**YOUR ASSIGNMENT**
Only the lines below starting at the one that contains "When the reaction Ni(CH3CH(CH3)NC(CH3)NC(CH3)CH3)*" and ending at the one that contains "When the reaction chd*" are to be reproduced, exactly and with both ends kept.

**INPUT FOR THIS TASK**
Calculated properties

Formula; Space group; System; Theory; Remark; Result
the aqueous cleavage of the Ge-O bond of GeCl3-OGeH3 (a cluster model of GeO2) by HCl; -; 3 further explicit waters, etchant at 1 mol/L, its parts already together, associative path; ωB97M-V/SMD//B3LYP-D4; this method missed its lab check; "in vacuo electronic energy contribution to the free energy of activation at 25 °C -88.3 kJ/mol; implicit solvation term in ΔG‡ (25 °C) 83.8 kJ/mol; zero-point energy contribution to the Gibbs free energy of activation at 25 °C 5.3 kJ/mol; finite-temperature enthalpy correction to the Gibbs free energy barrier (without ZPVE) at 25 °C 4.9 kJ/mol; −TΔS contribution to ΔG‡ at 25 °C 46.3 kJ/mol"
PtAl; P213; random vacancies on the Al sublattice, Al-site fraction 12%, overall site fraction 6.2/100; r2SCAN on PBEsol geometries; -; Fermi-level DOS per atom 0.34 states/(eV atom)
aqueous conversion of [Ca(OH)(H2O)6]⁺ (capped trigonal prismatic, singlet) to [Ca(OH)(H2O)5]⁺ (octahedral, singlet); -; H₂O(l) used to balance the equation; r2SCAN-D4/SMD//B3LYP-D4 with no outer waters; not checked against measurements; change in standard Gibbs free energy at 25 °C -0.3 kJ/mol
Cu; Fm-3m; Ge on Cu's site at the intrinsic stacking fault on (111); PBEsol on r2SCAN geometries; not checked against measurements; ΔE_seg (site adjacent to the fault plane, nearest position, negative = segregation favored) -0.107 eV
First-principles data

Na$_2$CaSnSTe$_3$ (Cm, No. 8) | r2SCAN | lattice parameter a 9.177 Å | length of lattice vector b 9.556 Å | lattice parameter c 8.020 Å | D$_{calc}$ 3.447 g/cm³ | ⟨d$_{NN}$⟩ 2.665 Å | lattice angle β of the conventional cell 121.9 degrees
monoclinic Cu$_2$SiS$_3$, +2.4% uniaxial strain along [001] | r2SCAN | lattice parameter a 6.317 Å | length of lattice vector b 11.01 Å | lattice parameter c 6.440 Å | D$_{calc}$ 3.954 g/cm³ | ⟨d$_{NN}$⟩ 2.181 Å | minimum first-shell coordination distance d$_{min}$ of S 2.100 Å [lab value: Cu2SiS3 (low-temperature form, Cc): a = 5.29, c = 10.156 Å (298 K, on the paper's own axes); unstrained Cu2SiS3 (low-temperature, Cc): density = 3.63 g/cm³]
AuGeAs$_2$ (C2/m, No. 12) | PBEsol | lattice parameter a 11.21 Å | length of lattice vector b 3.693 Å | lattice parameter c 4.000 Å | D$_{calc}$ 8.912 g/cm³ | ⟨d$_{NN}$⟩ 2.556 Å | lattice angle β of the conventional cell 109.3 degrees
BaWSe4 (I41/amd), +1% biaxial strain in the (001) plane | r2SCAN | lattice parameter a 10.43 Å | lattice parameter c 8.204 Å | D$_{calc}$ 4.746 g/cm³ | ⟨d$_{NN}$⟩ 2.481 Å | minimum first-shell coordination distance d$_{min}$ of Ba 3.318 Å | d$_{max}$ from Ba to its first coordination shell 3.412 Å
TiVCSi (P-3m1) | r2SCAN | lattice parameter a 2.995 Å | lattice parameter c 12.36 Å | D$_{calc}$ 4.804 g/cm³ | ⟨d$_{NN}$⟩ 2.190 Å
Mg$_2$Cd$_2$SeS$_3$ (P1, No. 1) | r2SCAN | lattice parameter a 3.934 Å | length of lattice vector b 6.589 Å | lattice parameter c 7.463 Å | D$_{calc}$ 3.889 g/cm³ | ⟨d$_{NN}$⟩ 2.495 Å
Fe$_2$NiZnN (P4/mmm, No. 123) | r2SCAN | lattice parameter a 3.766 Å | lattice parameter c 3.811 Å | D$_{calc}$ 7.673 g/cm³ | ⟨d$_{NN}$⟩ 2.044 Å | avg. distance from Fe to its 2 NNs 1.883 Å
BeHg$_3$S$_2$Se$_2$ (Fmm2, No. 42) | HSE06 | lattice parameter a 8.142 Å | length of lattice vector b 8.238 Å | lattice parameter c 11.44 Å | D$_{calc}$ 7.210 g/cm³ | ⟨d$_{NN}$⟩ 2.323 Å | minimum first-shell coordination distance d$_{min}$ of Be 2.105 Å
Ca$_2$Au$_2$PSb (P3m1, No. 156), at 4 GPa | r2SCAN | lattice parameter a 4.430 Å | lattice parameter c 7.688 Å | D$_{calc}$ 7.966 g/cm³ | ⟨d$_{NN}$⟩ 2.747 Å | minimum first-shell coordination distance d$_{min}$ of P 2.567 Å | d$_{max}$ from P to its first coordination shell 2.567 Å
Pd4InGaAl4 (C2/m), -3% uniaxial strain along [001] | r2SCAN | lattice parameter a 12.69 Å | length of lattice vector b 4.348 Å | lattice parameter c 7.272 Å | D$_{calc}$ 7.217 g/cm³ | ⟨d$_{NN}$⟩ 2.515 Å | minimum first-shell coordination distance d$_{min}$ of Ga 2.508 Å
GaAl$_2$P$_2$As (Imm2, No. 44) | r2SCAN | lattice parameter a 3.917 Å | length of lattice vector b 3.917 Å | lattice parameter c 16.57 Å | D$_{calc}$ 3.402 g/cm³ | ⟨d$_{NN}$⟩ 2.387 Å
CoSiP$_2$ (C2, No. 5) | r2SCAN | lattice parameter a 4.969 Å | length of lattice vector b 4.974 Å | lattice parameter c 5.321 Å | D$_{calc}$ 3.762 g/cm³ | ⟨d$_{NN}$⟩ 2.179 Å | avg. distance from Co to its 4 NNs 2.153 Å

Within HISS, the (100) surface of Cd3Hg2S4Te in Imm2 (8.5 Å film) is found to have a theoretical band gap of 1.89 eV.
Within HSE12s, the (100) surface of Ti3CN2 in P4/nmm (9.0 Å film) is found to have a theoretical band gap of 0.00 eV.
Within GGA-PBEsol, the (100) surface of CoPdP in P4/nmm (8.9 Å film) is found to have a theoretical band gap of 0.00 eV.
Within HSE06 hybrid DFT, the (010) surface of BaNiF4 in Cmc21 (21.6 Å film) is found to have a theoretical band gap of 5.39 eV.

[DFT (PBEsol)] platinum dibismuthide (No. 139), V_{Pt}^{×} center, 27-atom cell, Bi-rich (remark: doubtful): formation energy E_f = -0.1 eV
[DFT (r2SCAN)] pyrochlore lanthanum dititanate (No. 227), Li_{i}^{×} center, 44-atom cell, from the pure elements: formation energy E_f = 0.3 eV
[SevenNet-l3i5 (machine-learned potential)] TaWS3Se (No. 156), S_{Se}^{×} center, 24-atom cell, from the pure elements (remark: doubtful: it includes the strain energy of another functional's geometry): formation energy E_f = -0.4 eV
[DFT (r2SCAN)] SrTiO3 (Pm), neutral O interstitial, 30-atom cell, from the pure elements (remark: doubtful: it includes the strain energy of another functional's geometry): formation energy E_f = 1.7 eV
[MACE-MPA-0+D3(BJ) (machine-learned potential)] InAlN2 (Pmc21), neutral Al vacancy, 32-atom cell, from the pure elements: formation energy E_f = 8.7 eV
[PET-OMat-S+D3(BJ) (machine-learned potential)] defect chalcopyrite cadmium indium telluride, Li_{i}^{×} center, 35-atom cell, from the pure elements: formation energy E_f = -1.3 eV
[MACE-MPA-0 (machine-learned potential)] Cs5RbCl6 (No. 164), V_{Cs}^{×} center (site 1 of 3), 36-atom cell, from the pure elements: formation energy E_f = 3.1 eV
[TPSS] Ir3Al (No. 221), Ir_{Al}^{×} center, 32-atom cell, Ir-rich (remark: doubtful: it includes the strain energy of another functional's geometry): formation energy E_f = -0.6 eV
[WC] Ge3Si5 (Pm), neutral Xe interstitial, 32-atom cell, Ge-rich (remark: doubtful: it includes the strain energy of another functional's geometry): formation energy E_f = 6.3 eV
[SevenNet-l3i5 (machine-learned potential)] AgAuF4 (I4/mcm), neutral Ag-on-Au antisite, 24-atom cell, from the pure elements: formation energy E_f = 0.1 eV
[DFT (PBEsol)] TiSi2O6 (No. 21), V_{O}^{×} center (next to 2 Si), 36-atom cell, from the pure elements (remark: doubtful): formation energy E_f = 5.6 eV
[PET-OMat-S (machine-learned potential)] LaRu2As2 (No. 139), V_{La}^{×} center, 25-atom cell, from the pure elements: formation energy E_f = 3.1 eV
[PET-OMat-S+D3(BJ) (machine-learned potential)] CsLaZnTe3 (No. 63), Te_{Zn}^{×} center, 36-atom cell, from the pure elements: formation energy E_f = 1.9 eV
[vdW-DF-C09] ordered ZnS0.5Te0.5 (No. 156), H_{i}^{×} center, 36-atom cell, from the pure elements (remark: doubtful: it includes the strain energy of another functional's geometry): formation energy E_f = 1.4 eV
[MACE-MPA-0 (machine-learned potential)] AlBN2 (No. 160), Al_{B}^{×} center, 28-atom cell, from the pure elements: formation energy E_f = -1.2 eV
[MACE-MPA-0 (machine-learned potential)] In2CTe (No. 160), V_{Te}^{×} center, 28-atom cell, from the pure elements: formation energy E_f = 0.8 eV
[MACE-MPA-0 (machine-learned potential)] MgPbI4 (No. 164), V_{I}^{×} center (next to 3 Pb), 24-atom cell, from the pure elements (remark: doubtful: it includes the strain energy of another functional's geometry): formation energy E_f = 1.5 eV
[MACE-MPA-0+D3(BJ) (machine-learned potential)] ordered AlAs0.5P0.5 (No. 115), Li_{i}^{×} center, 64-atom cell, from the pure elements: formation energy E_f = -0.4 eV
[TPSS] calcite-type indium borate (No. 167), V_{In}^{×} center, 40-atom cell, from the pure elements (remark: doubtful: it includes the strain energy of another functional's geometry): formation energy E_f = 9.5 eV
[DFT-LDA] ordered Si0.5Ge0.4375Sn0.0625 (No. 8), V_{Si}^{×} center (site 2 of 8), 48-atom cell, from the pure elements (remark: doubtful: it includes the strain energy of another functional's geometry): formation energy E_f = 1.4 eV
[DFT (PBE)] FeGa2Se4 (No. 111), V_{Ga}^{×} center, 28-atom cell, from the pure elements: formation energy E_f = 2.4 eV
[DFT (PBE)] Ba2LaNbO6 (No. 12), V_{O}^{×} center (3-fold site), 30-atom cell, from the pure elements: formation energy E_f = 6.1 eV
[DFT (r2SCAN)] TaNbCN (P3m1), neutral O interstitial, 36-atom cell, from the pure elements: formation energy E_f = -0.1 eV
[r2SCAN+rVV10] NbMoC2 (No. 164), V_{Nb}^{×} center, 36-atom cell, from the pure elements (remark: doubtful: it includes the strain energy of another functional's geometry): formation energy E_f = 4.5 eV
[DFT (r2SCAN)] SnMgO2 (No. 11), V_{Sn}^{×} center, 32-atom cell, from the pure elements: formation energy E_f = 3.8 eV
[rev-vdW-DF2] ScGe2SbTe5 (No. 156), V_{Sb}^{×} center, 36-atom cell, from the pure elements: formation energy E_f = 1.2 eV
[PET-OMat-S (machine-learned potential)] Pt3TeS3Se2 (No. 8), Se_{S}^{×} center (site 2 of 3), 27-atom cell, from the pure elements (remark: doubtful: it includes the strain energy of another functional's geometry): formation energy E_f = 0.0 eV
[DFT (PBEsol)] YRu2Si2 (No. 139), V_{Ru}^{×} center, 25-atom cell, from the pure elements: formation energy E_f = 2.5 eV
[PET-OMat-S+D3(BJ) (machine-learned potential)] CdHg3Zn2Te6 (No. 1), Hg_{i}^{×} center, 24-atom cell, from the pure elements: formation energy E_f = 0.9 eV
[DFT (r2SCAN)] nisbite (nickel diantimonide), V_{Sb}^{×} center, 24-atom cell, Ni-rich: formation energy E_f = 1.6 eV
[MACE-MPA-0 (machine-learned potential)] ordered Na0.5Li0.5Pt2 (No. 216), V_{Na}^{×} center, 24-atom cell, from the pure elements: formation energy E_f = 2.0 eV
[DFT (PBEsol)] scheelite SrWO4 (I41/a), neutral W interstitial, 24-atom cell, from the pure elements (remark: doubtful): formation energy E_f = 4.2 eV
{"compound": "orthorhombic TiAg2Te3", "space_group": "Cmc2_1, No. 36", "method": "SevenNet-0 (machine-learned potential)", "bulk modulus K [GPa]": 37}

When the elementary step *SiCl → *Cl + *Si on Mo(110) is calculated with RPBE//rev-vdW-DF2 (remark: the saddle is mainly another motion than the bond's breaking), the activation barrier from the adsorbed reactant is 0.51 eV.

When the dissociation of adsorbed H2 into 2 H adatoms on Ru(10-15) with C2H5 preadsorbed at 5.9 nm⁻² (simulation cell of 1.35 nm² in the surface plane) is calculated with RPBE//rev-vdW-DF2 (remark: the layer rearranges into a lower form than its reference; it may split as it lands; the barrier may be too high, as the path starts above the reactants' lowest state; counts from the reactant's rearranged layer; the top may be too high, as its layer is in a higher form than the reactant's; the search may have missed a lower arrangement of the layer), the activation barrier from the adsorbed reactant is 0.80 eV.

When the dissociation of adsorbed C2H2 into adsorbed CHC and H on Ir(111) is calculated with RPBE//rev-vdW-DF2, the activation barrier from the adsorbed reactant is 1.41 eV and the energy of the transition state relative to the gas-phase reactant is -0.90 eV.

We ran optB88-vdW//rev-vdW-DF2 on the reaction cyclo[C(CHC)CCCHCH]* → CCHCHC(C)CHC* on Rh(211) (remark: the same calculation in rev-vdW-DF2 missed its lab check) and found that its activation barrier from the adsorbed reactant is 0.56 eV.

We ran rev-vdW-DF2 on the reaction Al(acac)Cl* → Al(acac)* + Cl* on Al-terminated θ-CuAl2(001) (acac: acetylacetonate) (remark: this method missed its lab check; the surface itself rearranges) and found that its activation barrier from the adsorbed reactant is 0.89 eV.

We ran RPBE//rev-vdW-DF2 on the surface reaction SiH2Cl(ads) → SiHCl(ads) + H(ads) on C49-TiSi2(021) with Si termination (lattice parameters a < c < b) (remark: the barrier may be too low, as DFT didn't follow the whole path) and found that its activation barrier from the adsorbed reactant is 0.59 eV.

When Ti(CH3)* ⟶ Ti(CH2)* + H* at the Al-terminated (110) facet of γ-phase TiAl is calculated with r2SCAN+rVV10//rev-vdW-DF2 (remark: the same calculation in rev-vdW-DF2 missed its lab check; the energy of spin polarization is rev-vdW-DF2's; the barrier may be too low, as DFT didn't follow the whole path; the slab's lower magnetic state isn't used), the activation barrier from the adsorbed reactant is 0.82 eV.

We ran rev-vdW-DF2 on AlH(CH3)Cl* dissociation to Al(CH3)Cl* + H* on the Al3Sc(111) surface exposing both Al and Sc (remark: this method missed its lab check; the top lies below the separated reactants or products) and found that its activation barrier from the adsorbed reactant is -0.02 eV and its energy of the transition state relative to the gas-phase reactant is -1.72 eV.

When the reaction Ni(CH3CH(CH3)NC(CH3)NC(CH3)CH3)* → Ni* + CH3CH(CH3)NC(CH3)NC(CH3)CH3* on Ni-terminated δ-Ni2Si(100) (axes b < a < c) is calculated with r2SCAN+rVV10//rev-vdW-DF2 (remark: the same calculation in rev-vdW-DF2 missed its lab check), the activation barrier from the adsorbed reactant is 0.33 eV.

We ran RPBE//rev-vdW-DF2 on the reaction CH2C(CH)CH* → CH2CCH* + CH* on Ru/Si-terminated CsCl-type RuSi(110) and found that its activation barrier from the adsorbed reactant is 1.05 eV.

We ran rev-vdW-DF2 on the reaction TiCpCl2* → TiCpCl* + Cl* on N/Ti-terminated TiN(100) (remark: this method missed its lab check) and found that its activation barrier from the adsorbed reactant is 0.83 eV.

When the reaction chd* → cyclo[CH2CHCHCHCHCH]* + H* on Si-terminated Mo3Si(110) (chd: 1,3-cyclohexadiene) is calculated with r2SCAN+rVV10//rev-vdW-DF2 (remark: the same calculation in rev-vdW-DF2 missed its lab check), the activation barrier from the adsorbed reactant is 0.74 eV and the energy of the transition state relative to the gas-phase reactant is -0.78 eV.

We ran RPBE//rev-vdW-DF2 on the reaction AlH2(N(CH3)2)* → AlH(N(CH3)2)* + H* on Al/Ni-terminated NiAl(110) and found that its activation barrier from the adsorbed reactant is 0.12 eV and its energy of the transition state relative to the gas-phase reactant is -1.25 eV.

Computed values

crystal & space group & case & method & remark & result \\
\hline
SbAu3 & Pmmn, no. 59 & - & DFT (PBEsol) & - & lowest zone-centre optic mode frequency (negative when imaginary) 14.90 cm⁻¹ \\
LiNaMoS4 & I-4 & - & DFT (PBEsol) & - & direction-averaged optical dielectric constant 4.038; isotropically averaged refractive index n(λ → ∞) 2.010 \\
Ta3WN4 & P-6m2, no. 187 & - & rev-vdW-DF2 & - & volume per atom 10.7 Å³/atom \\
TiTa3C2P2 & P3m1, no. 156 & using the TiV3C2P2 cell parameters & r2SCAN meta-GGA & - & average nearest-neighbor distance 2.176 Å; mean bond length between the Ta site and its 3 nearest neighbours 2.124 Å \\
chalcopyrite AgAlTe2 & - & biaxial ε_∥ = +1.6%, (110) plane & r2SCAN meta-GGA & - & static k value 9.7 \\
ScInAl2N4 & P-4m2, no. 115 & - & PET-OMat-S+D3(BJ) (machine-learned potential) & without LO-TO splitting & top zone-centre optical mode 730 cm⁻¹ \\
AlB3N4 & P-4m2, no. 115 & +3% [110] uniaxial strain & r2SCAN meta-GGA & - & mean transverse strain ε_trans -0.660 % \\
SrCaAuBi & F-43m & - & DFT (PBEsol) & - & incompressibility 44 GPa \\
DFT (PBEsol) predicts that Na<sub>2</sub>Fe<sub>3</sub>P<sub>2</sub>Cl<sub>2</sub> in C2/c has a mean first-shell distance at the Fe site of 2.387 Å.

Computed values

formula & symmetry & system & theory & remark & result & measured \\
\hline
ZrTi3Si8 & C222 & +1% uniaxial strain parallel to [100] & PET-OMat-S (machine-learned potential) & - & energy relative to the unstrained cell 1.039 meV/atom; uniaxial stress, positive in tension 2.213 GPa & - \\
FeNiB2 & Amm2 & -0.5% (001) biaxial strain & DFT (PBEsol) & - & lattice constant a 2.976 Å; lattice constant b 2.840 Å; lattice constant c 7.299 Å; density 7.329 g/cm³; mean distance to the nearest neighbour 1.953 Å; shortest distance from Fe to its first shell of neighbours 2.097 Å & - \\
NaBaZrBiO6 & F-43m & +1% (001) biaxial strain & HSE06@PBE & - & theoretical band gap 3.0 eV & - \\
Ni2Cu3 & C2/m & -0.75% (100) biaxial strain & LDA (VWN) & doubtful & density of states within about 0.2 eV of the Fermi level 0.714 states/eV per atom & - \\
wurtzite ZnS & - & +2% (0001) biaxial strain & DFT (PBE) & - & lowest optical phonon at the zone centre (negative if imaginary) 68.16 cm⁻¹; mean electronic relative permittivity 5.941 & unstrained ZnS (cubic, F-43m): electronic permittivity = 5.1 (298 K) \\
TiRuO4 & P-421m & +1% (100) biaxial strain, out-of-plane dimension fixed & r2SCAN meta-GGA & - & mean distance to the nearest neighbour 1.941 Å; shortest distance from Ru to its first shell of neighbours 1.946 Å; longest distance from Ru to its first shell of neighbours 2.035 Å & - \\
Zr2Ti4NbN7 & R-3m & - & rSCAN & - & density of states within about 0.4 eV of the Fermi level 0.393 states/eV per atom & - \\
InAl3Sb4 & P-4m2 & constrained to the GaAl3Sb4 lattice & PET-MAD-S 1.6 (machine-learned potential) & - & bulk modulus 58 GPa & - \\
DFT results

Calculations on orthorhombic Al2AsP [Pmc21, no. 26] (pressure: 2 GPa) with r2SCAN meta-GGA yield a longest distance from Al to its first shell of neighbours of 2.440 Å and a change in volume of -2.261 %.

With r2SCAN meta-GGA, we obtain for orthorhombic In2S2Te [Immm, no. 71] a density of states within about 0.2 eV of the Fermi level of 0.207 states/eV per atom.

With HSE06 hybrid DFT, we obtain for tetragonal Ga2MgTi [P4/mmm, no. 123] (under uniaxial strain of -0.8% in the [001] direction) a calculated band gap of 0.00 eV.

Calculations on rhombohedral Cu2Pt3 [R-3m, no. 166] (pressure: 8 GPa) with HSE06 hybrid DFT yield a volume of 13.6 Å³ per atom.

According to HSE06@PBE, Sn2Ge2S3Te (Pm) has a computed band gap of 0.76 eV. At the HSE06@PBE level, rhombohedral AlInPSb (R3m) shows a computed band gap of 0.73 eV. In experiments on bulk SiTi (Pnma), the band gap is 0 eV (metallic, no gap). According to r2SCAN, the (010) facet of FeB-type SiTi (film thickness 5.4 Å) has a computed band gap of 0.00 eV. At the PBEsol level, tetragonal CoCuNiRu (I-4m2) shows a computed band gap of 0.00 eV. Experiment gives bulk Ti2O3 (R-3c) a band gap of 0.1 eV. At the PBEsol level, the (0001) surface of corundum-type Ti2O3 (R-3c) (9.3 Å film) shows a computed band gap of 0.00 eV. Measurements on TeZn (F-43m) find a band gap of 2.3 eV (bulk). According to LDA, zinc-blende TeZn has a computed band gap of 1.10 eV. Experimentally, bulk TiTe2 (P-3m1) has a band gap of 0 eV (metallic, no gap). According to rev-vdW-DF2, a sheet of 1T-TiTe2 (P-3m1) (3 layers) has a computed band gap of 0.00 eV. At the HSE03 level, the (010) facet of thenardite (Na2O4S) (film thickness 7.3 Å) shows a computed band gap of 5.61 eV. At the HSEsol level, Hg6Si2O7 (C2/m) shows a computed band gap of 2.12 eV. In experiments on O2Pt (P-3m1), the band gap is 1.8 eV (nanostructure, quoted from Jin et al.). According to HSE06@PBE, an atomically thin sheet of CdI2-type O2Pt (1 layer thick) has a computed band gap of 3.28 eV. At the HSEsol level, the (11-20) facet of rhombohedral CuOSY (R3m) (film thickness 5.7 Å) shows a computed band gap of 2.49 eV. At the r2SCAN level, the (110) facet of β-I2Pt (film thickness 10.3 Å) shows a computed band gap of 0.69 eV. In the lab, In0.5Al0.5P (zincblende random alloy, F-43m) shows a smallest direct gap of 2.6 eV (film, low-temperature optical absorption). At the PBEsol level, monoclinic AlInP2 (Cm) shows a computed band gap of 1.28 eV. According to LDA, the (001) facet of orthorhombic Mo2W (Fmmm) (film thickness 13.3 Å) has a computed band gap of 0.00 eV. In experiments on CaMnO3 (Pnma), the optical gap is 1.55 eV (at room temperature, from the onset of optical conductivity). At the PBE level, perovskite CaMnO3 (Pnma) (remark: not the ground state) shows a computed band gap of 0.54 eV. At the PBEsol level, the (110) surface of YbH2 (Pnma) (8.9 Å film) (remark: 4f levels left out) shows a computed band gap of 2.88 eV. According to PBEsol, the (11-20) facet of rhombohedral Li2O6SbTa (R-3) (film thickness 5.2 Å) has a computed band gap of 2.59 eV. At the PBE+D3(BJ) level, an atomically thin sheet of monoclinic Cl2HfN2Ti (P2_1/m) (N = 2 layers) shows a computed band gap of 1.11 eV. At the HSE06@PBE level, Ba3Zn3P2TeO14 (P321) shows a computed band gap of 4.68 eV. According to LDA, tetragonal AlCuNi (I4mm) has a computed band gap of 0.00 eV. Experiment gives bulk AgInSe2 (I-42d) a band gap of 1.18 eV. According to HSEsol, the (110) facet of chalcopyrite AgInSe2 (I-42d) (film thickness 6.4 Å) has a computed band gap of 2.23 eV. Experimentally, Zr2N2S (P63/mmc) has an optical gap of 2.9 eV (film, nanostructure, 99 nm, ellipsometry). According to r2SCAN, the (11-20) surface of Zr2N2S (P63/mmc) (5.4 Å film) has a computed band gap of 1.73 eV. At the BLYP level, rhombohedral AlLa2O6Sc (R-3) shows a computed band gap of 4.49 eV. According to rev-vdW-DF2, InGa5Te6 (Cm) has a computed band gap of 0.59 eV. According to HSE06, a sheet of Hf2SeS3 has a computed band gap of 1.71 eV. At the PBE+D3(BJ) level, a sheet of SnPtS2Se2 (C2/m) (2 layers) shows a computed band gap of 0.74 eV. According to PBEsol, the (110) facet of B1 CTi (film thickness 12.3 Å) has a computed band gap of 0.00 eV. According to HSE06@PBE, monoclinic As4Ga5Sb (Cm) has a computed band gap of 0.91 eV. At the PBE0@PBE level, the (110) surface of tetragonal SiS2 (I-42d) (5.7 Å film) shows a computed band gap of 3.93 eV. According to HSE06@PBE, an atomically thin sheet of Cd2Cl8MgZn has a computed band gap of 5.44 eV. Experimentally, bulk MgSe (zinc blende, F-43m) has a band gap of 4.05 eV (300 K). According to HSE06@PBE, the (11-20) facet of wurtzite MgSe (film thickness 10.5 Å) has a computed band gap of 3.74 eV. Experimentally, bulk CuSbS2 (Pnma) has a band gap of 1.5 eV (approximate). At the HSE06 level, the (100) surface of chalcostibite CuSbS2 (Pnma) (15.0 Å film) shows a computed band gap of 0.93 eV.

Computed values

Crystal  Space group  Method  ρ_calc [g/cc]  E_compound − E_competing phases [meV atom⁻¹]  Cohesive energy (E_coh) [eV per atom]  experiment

**ANSWER SECTION**
When the reaction Ni(CH3CH(CH3)NC(CH3)NC(CH3)CH3)* → Ni* + CH3CH(CH3)NC(CH3)NC(CH3)CH3* on Ni-terminated δ-Ni2Si(100) (axes b < a < c) is calculated with r2SCAN+rVV10//rev-vdW-DF2 (remark: the same calculation in rev-vdW-DF2 missed its lab check), the activation barrier from the adsorbed reactant is 0.33 eV.

We ran RPBE//rev-vdW-DF2 on the reaction CH2C(CH)CH* → CH2CCH* + CH* on Ru/Si-terminated CsCl-type RuSi(110) and found that its activation barrier from the adsorbed reactant is 1.05 eV.

We ran rev-vdW-DF2 on the reaction TiCpCl2* → TiCpCl* + Cl* on N/Ti-terminated TiN(100) (remark: this method missed its lab check) and found that its activation barrier from the adsorbed reactant is 0.83 eV.

When the reaction chd* → cyclo[CH2CHCHCHCHCH]* + H* on Si-terminated Mo3Si(110) (chd: 1,3-cyclohexadiene) is calculated with r2SCAN+rVV10//rev-vdW-DF2 (remark: the same calculation in rev-vdW-DF2 missed its lab check), the activation barrier from the adsorbed reactant is 0.74 eV and the energy of the transition state relative to the gas-phase reactant is -0.78 eV.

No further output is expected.